If you’ve read anything about SEO in the last year, you know duplicate content is a big no-no. You may even understand why. It’s a detailed subject, and Dr. Peter Meyer, resident Marketing Scientist at Moz, already did a great job explaining duplicate content, so I won’t beat a dead horse.
Instead, I’ll share a real-life scenario about how innocent duplicate content was holding a client’s site back. Our fix made a significant positive impact on how often content was being indexed by Google and how frequently the site was displaying in SERPs, meaning we had more people visit the site, which often leads to increases in conversions and, ultimately, more money in your pocket.
This story starts with duplicate URLs.
URL-based duplicate content is the most common form of duplicate content – and one that many inexperienced webmasters or marketers might overlook entirely. For example, two users might type in www.example.com and www.Example.com when arriving at your site. One page to the user, two pages to Google.
Most of the time, the content on these URLs is exactly the same. The user may not even notice a difference, but because Google sees the URL with the capitalized “E” and the URL with the lower-case “e” as two separate pages with identical content, it is considered duplicate content.
And there is an infinite number of URL combinations that a visitor might – for whatever reason – be tempted to try. For example, all of these URLs would take a visitor to the same content on your homepage:
And that’s just a handful of common variations on capitalization. If your site architecture appends a trailing slash to your URLs, you’ll notice an even greater problem. Even a stray “&” popping up can cause unexpected duplicate content issues.
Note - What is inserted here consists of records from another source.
Calculated properties

Compound & Space group & System & Method & Remark & Result \\
\hline
a-SiO$_{2}$ functionalized with OH at 4.1 groups/nm² & - & F atom (bonded to Si) of intact adsorbed SiF2, coverage 0.69 per nm² & r2SCAN+rVV10 & one small patch, and a learned potential made the glass; the surface is metastable, as it has a lower form; at best metastable, as a reacted form is lower & internuclear distance of the fluorine-silicon bond 1.63 Å; height above the topmost non-hydrogen atom of the adsorbate-free surface 1.4 Å \\
unimolecular decomposition of HCS(g) to CH(g) and S(g) & - & - & B2GP-PLYP-D3(BJ)//ωB97X-D3(BJ) & not checked against measurements & bond dissociation energy (BDE) at 0 K 5.98 eV \\
amorphous InGaZnO4 of low density (5.24 g/cm³) & - & O atom (bonded to 2 In and 1 Zn; 3.45 Å from the defect) at interstitial H (charge -1; as H on metal; nearest metals Zn at 1.7 Å, Zn at 1.8 Å, In at 3.1 Å, In at 3.4 Å and Zn at 3.7 Å) & DFT-r2SCAN & not checked against measurements; a learned potential made the glass; the structure isn't a minimum in HSE06; usually not the lowest form at this charge; includes a lasting rearrangement of the glass; without the cell's charged background, about 0.2 eV higher per unit of positive charge; with the core hole its sign may differ & O 1s XPS binding energy shift (initial-state approximation) referenced to the mean of all O sites in the defect-free film -0.60 eV; initial-state contribution to the O 1s binding energy shift, referenced to the same atom with no defect present 0.03 eV \\
clean (0001) surface of ruthenium & - & reaction HfCl4 → HfCl3* + Cl* at a full inhibitor layer of trimethylamine (bound by NMe3 → C3H8N* + ½ H2; 3.2 per nm²), 1.57 nm² cell & r2SCAN+rVV10 & the inhibitors move aside, over an unknown barrier & d(Hf–Cl) of the reacting pair at the TS 3.03 Å; d(Hf–Ru) of the reacting pair at the TS 3.14 Å; d(Cl–Ru) of the reacting pair at the TS 2.77 Å \\
interstitial H near the interface of amorphous ZrO2 on amorphous SiO2 & - & 0.8 Å into the amorphous SiO2 from interface 1, bonded to 1 O at charge +1, bonded to 1 Zr at charge -1, Fermi level at the VBM of amorphous ZrO2, against H2 molecules & DFT-HSE06 & one site in one model; its depth differs with its charge; not checked against measurements & formation energy of the +1 charge state -3.12 eV \\
wurtzite AlN co-doped with Zn (4.17% of cation sites) and Hf (4.17% of cation sites) & - & stress-free, one quasi-random Al44Zn2Hf2N48 cell, uniform polarization reversal through the layered hexagonal structure & DFT-r2SCAN & not checked against measurements & ferroelectric switching barrier 217.0 meV per formula unit; end-point energy difference of the switching path (final minus initial) at fixed dopant arrangement 3.0 meV per formula unit; ½ΔP on switching, c-axis component 131.3 μC cm⁻² \\
normal O site near the interface of an amorphous HfO$_{2}$ film on amorphous InGaZnO$_{4}$ & - & 0.0 Å into the amorphous HfO2 from interface 1, total charge +1, reaction: O-H → H on another O, sought towards the channel's middle & DFT-r2SCAN & one path at one site in one model; may include a change elsewhere in the stack; only H's modes are counted; not checked against measurements & ZPE correction to the forward barrier (H) -0.146 eV; zero-point energy correction to the forward activation energy, with deuterium -0.103 eV; zero-point correction to the reverse barrier with hydrogen -0.146 eV; ZPE correction to the reverse activation energy (D) -0.103 eV; ZPE correction to the reaction energy (H) 0.000 eV; reaction-energy shift from zero-point motion for ²H 0.000 eV \\
gas-phase dissociative electron attachment e⁻ + SiF3(OiPr) → SiF3 + OiPr⁻ & - & - & ωB97M-V//ωB97X-D3(BJ) & not checked against measurements & 0 K thermochemical threshold energy 3.77 eV \\
CH$_{3}$C* dissociation to CH$_{2}$C* + H* on the IrAl(110) surface exposing both Al and Ir & - & - & harmonic transition-state theory on r2SCAN+rVV10//rev-vdW-DF2 & the same calculation in rev-vdW-DF2 missed its lab check on barriers & log10 of the forward rate coefficient in s⁻¹ at 200 °C 4.3; log10 of the forward rate coefficient in s⁻¹ at 300 °C 5.6; log10 of the forward rate coefficient in s⁻¹ at 400 °C 6.5; common logarithm of the rate constant of the back reaction in s⁻¹ per site, at 300 °C and unit coverages 5.1 \\
non-crystalline In-Zn oxide of metal composition In:Zn = 1:3 & - & In atom (with a share of the trapped electrons; neighbours O at 2.17, 2.22, 2.26 and 2.49 Å; nearest metal Zn at 3.07 Å; 3.99 Å from the defect) at interstitial H (charge -1; as a hydroxyl; nearest metals Zn at 2.2 Å, In at 2.4 Å, Zn at 2.5 Å, In at 2.6 Å and Zn at 2.6 Å) & DFT-r2SCAN & not checked against measurements; a learned potential made the glass; it may ionize in a larger cell; metals trap two of the electrons, and in HSE06 such forms are almost never as stable as charge +1; includes a lasting rearrangement of the glass; without the cell's charged background, about 0.2 eV higher per unit of positive charge; with the core hole its sign may differ & In 1s XPS binding energy shift (initial-state approximation) referenced to the mean of all In sites in the defect-free film 0.23 eV; initial-state contribution to the In 1s binding energy shift, referenced to the same atom with no defect present 0.15 eV \\
vacant O site near the boundary between non-crystalline HfO$_{2}$ and non-crystalline In$_{3}$GaZn$_{2}$O$_{8}$ & - & 2.9 Å into the amorphous In3GaZn2O8 from interface 1, at a site bonded to 2 Ga + 2 In & HISS & one site in one model; one charge is only metastable; the glass itself may hold the carrier; includes a wider rearrangement of the stack; not converged with the cell's size; a charge may be bound only by the small cell; a lower structure may be missing; the same calculation in HSE06 missed its lab check & Fermi level above the amorphous In$_{3}$GaZn$_{2}$O$_{8}$ VBM at which charge states +2 and +1 have equal formation energy 3.35 eV \\
monoclinic ZrO2 & P21/c & F on O's site next to a vacancy of O, charge -1, on the O site with 4 Zr at 2.15 to 2.27 Å and the O site with 3 Zr at 2.05 to 2.16 Å, atom: O with 3 Zr at 2.05 to 2.15 Å, 3.6 Å from the defect & HSE06 ΔSCF on r2SCAN geometries & such values missed their lab check & oxygen 1s core-electron binding energy minus its value at the same site in the defect-free lattice -0.50 eV; O 1s core-level shift with respect to the site-averaged pristine bulk value -0.75 eV \\
Sc-substituted wurtzite AlN (8.33% cation-site substitution) & - & (0001) film at -1% biaxial strain, one quasi-random Al44Sc4N48 cell, uniform polarization reversal through the layered hexagonal structure & DFT (LDA) & - & ½ΔP on switching, c-axis component 135.6 μC cm⁻² \\
N_O substitutional defect in the Mo(110)/m-HfO$_{2}$(010)/Mo(110) heterostructure & - & 1.4 Å from the electrode's outer plane at interface 1, at a site bonded to 2 Hf + 2 Mo, 9.4×10¹³ per cm² & DFT-r2SCAN & one site in one model & change in the electrode's Bader electron count caused by the defect -0.25; closest-neighbor bond length of the N atom, to Mo 2.07 Å; atoms-in-molecules (AIM) net charge on the nitrogen atom -1.61 e \\
HN(CH3)2 adsorbed on Ni(111) & - & - & optB88-vdW//rev-vdW-DF2 & the same calculation in rev-vdW-DF2 missed its lab check & adsorption energy E$_{ads}$ (negative = bound) -1.25 eV; formation energy relative to CH$_{4}$(g), NH$_{3}$(g) and H$_{2}$(g) 0.63 eV \\
amorphous Al$_{2}$O$_{3}$ with 7.2 OH per 100 Å² of surface & - & reaction [C6H5S]* + Mo(CO)6 → [C6H5S]Mo(CO)5* + CO at a full inhibitor layer of benzenethiol (bound by PhSH + OH* → C6H5S* + H2O; 2.7 per nm²), 1.11 nm² cell, gas at 10 Pa & transition-state theory on rev-vdW-DF2//r2SCAN+rVV10 & not checked against measurements; from a constrained structure, not a true saddle; one patch of a glass that a learned potential made; the slab has a lower form; with estimated vibrations & log10 of the net rate per site in s⁻¹ at 150 °C, for this reaction in the absence of competing ones -8.6; log10 of the net rate per site in s⁻¹ at 250 °C, for this reaction in the absence of competing ones -7.1; log10 of the net rate per site in s⁻¹ at 350 °C, for this reaction in the absence of competing ones -5.9 \\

The bottom line: If two pages with different URLs of any form have the same content, you may be in trouble. Here are the steps we took to fix the issue as quickly as possible and what came out of the change.
Identify the duplicate URLs
First, we manually checked to determine the different variations of URLs that existed. We pulled duplicate URLs using a scraper tool called Screaming Frog. From there we identified patterns in URL issues that we’d need to report to our software developer. For example, we found that www.example.com, www.example.com/home.aspx, www.example.com/default.aspx and all variations thereof loaded the same content but did not use a redirect or a canonical tag to establish the page that should receive the credit for the content.
So, what’s a canonical?
Create the canonicals
There are a handful of ways you can fix duplicate content problems. In this instance, we used the canonical tag – a simple coding signal that tells Google to look at the preferred URL of a page, and only that URL. It looks like this:
<link rel=”canonical” href=”http://www.domain.com” />
With that code on the page, you’re telling Google that the content on this page is actually best read on the URL in the quotation marks, and that it should ignore any other possible URLs when indexing content.
On our list of duplicate URLs, we specified where it was duplicated and the correct URL that should be indexing. We handed this list to our developer along with the appropriate canonicalization (we prefer to avoid capital letters, .aspx and other extensions, as well as the trailing slash).
Once you get this information to a developer, the code change is rather simple, and soon Google knew to ignore duplicate URLs and give sole credit to the proper address.
Let Google Know What’s Up
When fixing an issue like duplicate content, you’ll also want to make sure that you are linking to the canonical URLs internally throughout your site. You can use a tool like the Moz crawler or Xenu to identify these links. Once the canonicals were created and the internal links were checked, we resubmitted the sitemap to Google Webmaster Tools, making sure that the preferred canonical URLs were referenced in the sitemap. Your sitemap has to match the canonicals, and the URLs that your site allows users to navigate to internally should match the sitemap wherever possible (and that should be almost everywhere).
Within weeks of making the canonical tag updates and resubmitting the sitemap to Webmaster Tools, we were seeing results. The site saw more than a 50 percent increase in the number of Google search queries for which it was being displayed. This led to a 25 percent increase in impressions, which resulted in an increase in clicks and a steady increase in visits over the next several months. Because we were able to consolidate the credit for the content, Google rewarded us.
We saw more than a 50 percent increase in Google Search Queries after the Canonical change was implemented.
Huge increases in new visits and Goal Completions in the 3 months following our changes.
The query screenshot from Google Webmaster Tools was taken before Google began stripping most, or all, of client keyword data, but the increase in traffic speaks volumes for the efficacy of this simple fix.
We’ll be the first people to tell you that impressions and traffic isn’t usually the best barometer for determining the success of a website, but this example just goes to show the impact that a small tweak can have on your website’s SEO.
So, be on the look out for duplicate content issues. The duplicate content described in this post went under the radar for much longer than it should have. Even if you think a site is set up properly, it’s smart to do a check at least every few months to be sure everything is up to snuff. Few if any SEO tactics are a one-and-done fix. Regular evaluation of your websites and your strategies will allow you to work proactively, instead of reactively, as the digital industry continues to evolve.